## [ACTIVITY]
Beginning with the line that contains "Relaxed structures: GeSi3" in the material below, print each line exactly until the line that contains "In GeSi3, every" has been printed, then stop.

## [PROVIDED MATERIAL]
------------------------

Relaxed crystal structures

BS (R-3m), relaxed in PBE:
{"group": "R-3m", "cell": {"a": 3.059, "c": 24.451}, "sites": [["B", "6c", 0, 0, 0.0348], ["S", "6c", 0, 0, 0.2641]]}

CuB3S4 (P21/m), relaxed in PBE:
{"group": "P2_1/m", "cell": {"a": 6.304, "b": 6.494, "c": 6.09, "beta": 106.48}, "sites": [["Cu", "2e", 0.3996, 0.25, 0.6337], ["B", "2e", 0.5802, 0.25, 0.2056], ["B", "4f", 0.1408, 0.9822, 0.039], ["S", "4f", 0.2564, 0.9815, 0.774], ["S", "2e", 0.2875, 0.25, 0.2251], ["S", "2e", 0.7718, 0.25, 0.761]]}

------------------------

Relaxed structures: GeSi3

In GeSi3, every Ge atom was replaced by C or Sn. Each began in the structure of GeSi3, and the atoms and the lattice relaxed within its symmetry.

------------------------

## [SOLUTION]
Relaxed structures: GeSi3

In GeSi3, every Ge atom was replaced by C or Sn. Each began in the structure of GeSi3, and the atoms and the lattice relaxed within its symmetry.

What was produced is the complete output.